I only said "most of us" charleygirl 
JessM I do not have the financial acumen of a banana, I think that I am financially astute!
janeainsworth it is not a question of whether or not you are enrolled in a scheme, it is about what you do with the pension pot when you retire. Until now you had no option other than to buy an annuity, now you have lots of options. It is simply that the existence of all the other options means that fewer people will buy annuities and that will make the annuities this smaller group buy worth less.
Yes, annuity rates are based on an assessment of individual potential life expectancy but, currently, that is within a large group of annuants where the probability that the actual expectancy of the fund as a whole will mirror general population trends is high. Once the number of people within a fund falls, the probability that the members as a whole will mirror the general population closely is less sure, so in a large fund the smoker with a higher level annuity who lives to 100 is likely to be balanced by a hearty healthy person who falls under a bus three years after retiring, in a smaller fund there is a greater chance that the fund could have a profile skewed towards longevity - or indeed, truncated lives, but the first option is expensive and annuity rates have to protect the provider from going bust.
Jess you've reminded me of a sketch on Smack the Pony when Sally Phillips and Co's eyes gradually glazed over in the presence of their very sexy financial advisor 
Just have fewer companies cashing in on annuities might be an idea. A lot of creaming off is happening at the moment.
Those working in the public sector with final salary schemes don't have a pension pot. They have an index linked pension backed by HMG. And very lucky they are to have it - particularly those working in reasonably paid jobs. (I know that many are not - but teachers etc are)
So it would be nonsense for them to say they should have their money. And the chancellor is hoping for a nice little tax windfall - not thousands of public sector workers all wanting a big cash payout.
A group that might benefit are people who know they have a life limiting illness - but most people in their 60s do not, and apparently we tend to underestimate the amount of time we have left.
I think people , sorry the tories, are being a bit pompous about trusting people to handle their own money. To be honest most of us have the financial acumen of a banana. I know my eyes glaze over and my brain goes a-wandering whenever our financial advisor appears. I just sit there thinking "hasn't he got a lovely Cardiff accent" and "I wish we'd never sold that house we had..."

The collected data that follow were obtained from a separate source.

Relaxed structures from a DFT study of an adlayer of CHC on Si-terminated IrSi(011) (axes b < a < c)

They can include metastable forms and reference structures, such as a clean host or a free molecule. Learned potentials proposed many of the starting structures, and made any amorphous part.

A slab (C32H16Ir48Si48), relaxed in rev-vdW-DF2 with the first 48 atoms held:
144
Lattice="13.176 0 0 -5.5698 11.9409 0 0 0 25" pbc="T T F"
Si 6.923 2.416 6
Si -0.296 2.818 6
Si 2.237 5.401 6
Si 8.194 5.803 6
Si -2.449 8.386 6
Si 3.507 8.788 6
Si 6.04 11.371 6
Si -1.179 11.774 6
Ir 0.398 0.6 6.788
Ir 4.62 2.107 6.788
Ir 8.888 3.585 6.788
Ir -0.066 5.092 6.788
Ir 4.201 6.571 6.788
Ir 8.423 8.078 6.788
Ir -0.485 9.556 6.788
Ir 3.737 11.063 6.788
Ir 6.696 0.194 7.05
Ir 10.963 1.672 7.05
Ir 2.009 3.179 7.05
Ir 6.277 4.657 7.05
Ir -2.677 6.164 7.05
Ir 1.59 7.643 7.05
Ir 5.812 9.15 7.05
Ir -3.096 10.628 7.05
Si 2.703 0.961 7.837
Si 8.66 1.364 7.837
Si 11.193 3.947 7.837
Si 3.973 4.349 7.837
Si 6.506 6.932 7.837
Si -0.713 7.334 7.837
Si 1.82 9.917 7.837
Si 7.777 10.319 7.837
Si 12.434 0.724 8.916
Si 5.215 1.126 8.916
Si 7.747 3.709 8.916
Si 0.528 4.111 8.916
Si 3.061 6.694 8.916
Si 9.018 7.096 8.916
Si -1.625 9.68 8.916
Si 4.331 10.082 8.916
Ir 10.131 0.415 9.704
Ir 1.222 1.894 9.704
Ir 5.444 3.401 9.704
Ir 9.712 4.879 9.704
Ir 0.758 6.386 9.704
Ir 5.025 7.864 9.704
Ir -3.929 9.371 9.704
Ir 0.339 10.849 9.704
Ir 7.514 1.454 9.948
Ir -1.859 7.425 9.948
Ir 3.319 0.008 10.037
Ir 11.773 2.963 9.962
Ir 2.845 4.509 9.976
Ir 7.122 5.979 10.037
Ir 2.4 8.934 9.962
Ir 6.648 10.479 9.976
Si 3.531 2.314 10.644
Si 7.334 8.284 10.644
Si 4.821 5.655 10.739
Si -4.552 11.625 10.739
Si 9.468 2.643 10.785
Si -1.172 5.234 10.825
Si 0.095 8.613 10.785
Si 2.631 11.205 10.825
Si 0.117 2.088 11.797
Si 6.138 2.417 11.804
Si 1.387 5.496 11.818
Si 3.92 8.059 11.797
Si -3.235 8.388 11.804
Si 5.191 11.467 11.818
Si 8.716 5.005 11.851
Si -0.657 10.975 11.851
Ir 2.105 3.244 12.563
Ir 6.322 4.634 12.642
Ir 5.908 9.214 12.563
Ir -3.051 10.604 12.642
Ir 4.086 1.145 12.687
Ir 11.06 1.778 12.686
Ir 7.889 7.116 12.687
Ir 1.687 7.748 12.685
Ir 6.857 0.307 12.779
Ir 3.733 5.806 12.847
Ir -2.516 6.278 12.779
Ir 7.536 11.776 12.847
Ir -0.457 4.347 12.944
Ir 3.346 10.318 12.944
Ir 8.502 2.887 12.981
Ir -0.871 8.857 12.981
Si 4.33 3.55 13.592
Si 8.133 9.521 13.592
Si 1.895 0.941 13.666
Si 5.698 6.911 13.666
Si 9.115 0.655 13.78
Si 10.47 3.984 13.795
Si -0.258 6.625 13.78
Si 1.097 9.955 13.795
C 5.138 0.843 14.284
C 11.742 0.925 14.308
C 1.144 3.431 14.265
C 7.039 3.956 14.322
C 8.941 6.814 14.284
C 2.369 6.896 14.308
C 4.947 9.402 14.265
C -2.334 9.927 14.322
C 6.216 0.632 14.909
C 10.018 6.602 14.909
C 12.284 0.117 15.09
C 0.267 3.559 15.139
C 2.911 6.088 15.09
C 4.07 9.53 15.139
C 7.622 3.292 15.199
C -1.751 9.263 15.199
C 4.359 3.389 15.416
C 8.162 9.359 15.416
C 2.025 0.859 15.486
C 5.829 6.83 15.486
C 9.216 0.586 15.619
C 10.455 3.919 15.637
C -0.157 6.556 15.619
C 1.082 9.89 15.637
H 6.803 0.578 15.81
H -2.57 6.548 15.81
H -0.309 3.57 16.044
H 3.214 5.529 15.955
H 3.495 9.541 16.044
H 7.017 11.499 15.955
H 7.976 2.88 16.124
H -1.397 8.851 16.124
C 4.288 3.313 16.629
C 8.091 9.284 16.629
C 2.166 0.648 16.676
C 5.97 6.618 16.676
C 9.202 0.543 16.837
C 10.499 3.802 16.849
C -0.171 6.513 16.837
C 1.127 9.772 16.849
H 2.304 0.464 17.722
H 4.233 3.217 17.694
H 6.108 6.433 17.721
H 8.036 9.188 17.694
H 9.23 0.486 17.907
H 10.52 3.696 17.915
H -0.143 6.457 17.906
H 1.148 9.666 17.915

A slab (C32H16Ir48Si48), relaxed in rev-vdW-DF2 with the first 48 atoms held:
144
Lattice="13.176 0 0 -5.5698 11.9409 0 0 0 25" pbc="T T F"
Si 6.923 2.416 6
Si -0.296 2.818 6
Si 2.237 5.401 6
Si 8.194 5.803 6
Si -2.449 8.386 6
Si 3.507 8.788 6
Si 6.04 11.371 6
Si -1.179 11.774 6
Ir 0.398 0.6 6.788
Ir 4.62 2.107 6.788
Ir 8.888 3.585 6.788
Ir -0.066 5.092 6.788
Ir 4.201 6.571 6.788
Ir 8.423 8.078 6.788
Ir -0.485 9.556 6.788
Ir 3.737 11.063 6.788
Ir 6.696 0.194 7.05
Ir 10.963 1.672 7.05
Ir 2.009 3.179 7.05
Ir 6.277 4.657 7.05
Ir -2.677 6.164 7.05
Ir 1.59 7.643 7.05
Ir 5.812 9.15 7.05
Ir -3.096 10.628 7.05
Si 2.703 0.961 7.837
Si 8.66 1.364 7.837
Si 11.193 3.947 7.837
Si 3.973 4.349 7.837
Si 6.506 6.932 7.837
Si -0.713 7.334 7.837
Si 1.82 9.917 7.837
Si 7.777 10.319 7.837
Si 12.434 0.724 8.916
Si 5.215 1.126 8.916
Si 7.747 3.709 8.916
Si 0.528 4.111 8.916
Si 3.061 6.694 8.916
Si 9.018 7.096 8.916
Si -1.625 9.68 8.916
Si 4.331 10.082 8.916
Ir 10.131 0.415 9.704
Ir 1.222 1.894 9.704
Ir 5.444 3.401 9.704
Ir 9.712 4.879 9.704
Ir 0.758 6.386 9.704
Ir 5.025 7.864 9.704
Ir -3.929 9.371 9.704
Ir 0.339 10.849 9.704
Ir 7.515 1.49 9.944
Ir 2.829 4.475 9.944
Ir -1.858 7.46 9.944
Ir 6.632 10.445 9.943
Ir 3.318 0.013 10.05
Ir -1.368 2.998 10.05
Ir 7.121 5.984 10.05
Ir 2.435 8.969 10.05
Si 3.506 2.322 10.711
Si -1.181 5.308 10.711
Si 7.309 8.293 10.711
Si 2.622 11.278 10.711
Si 9.496 2.636 10.785
Si 4.81 5.621 10.785
Si 0.123 8.607 10.785
Si -4.563 11.592 10.785
Si 0.224 2.004 11.84
Si 6.134 2.432 11.813
Si 8.714 4.989 11.84
Si 1.448 5.417 11.813
Si 4.027 7.975 11.84
Si -3.239 8.403 11.813
Si -0.659 10.96 11.84
Si 5.251 11.388 11.813
Ir 6.9 0.282 12.713
Ir 4.146 1.129 12.716
Ir 11.068 1.639 12.703
Ir 2.213 3.267 12.713
Ir -0.541 4.114 12.716
Ir 6.381 4.624 12.703
Ir -2.473 6.253 12.713
Ir 7.949 7.099 12.716
Ir 1.695 7.61 12.703
Ir 6.017 9.238 12.713
Ir 3.262 10.085 12.716
Ir -2.991 10.595 12.703
Ir 8.543 2.86 12.961
Ir 3.857 5.845 12.962
Ir -0.83 8.83 12.962
Ir 7.66 11.815 12.962
Si 9.108 0.573 13.66
Si 4.422 3.558 13.66
Si -0.264 6.543 13.661
Si 8.226 9.528 13.66
Si 1.998 0.936 13.754
Si 10.487 3.921 13.754
Si 5.8 6.906 13.754
Si 1.114 9.891 13.754
C 5.215 0.789 14.286
C 0.528 3.774 14.286
C 9.017 6.759 14.286
C 4.331 9.745 14.286
C 11.829 0.935 14.354
C 7.143 3.92 14.354
C 2.457 6.905 14.354
C -2.229 9.892 14.354
C 6.295 0.511 14.88
C 1.608 3.496 14.88
C 10.098 6.482 14.88
C 5.412 9.466 14.88
C 12.447 0.267 15.208
C 7.761 3.252 15.207
C 3.074 6.237 15.208
C -1.612 9.224 15.207
C 9.252 0.394 15.486
C 4.565 3.379 15.486
C -0.121 6.364 15.486
C 8.369 9.349 15.486
C 2.2 0.803 15.57
C 10.689 3.789 15.571
C 6.003 6.773 15.57
C 1.317 9.759 15.571
H 6.901 0.429 15.766
H 2.214 3.413 15.767
H -2.473 6.398 15.767
H 6.017 9.383 15.767
H 8.14 2.836 16.121
H 3.453 5.821 16.121
H -1.232 8.809 16.121
H 7.257 11.793 16.122
C 9.269 0.342 16.702
C 2.412 0.585 16.749
C 4.583 3.326 16.702
C 10.902 3.574 16.75
C -0.104 6.312 16.703
C 6.215 6.557 16.75
C 8.387 9.297 16.702
C 1.529 9.543 16.75
H 9.323 0.267 17.77
H 2.62 0.386 17.781
H 4.636 3.25 17.769
H 11.111 3.378 17.782
H -0.05 6.237 17.77
H 6.424 6.359 17.781
H 8.44 9.222 17.77
H 1.738 9.345 17.781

I thought though that with annuities, it's not averaged out over everyone in the scheme but that certain factors influence what the annual amount is. So two people can have identical size pots but get different amounts based on their chances of how long they'll live eg a female will get less than a male all else being equal and a smoker more than a non- smoker. Annuities in the future will be more attractive to people who think they will live longer and so the overall rates would come down.
But there would still be a tax incentive to save within a pension scheme wouldn't there, Flickety, and if it was one of the new auto-enrolment pensions that are coming in next month, the employer has to make a contribution as well, I think.
As the Observer, I think, pointed out today, the new system is going to make annuities even worse value than before.
Annuities work on having a large number of people buying them so that returns are averaged over those who die young/live to 110. The more people buying them the less the variation in expected death rates so the more robust the results of the actuarial calculations required to work out what rate to offer.
If the number of people investing in annuities falls, the number of people in any companies annuity pool will be much smaller and the range of life expectancies is much less easy to calculate so the actuaries have to allow for more people in the group living longer than expected, so the return offered has to allow a bigger safety margin and the rates offered will drop.
This is bad news for those who live the longest - a long retirement, but an impoverished one.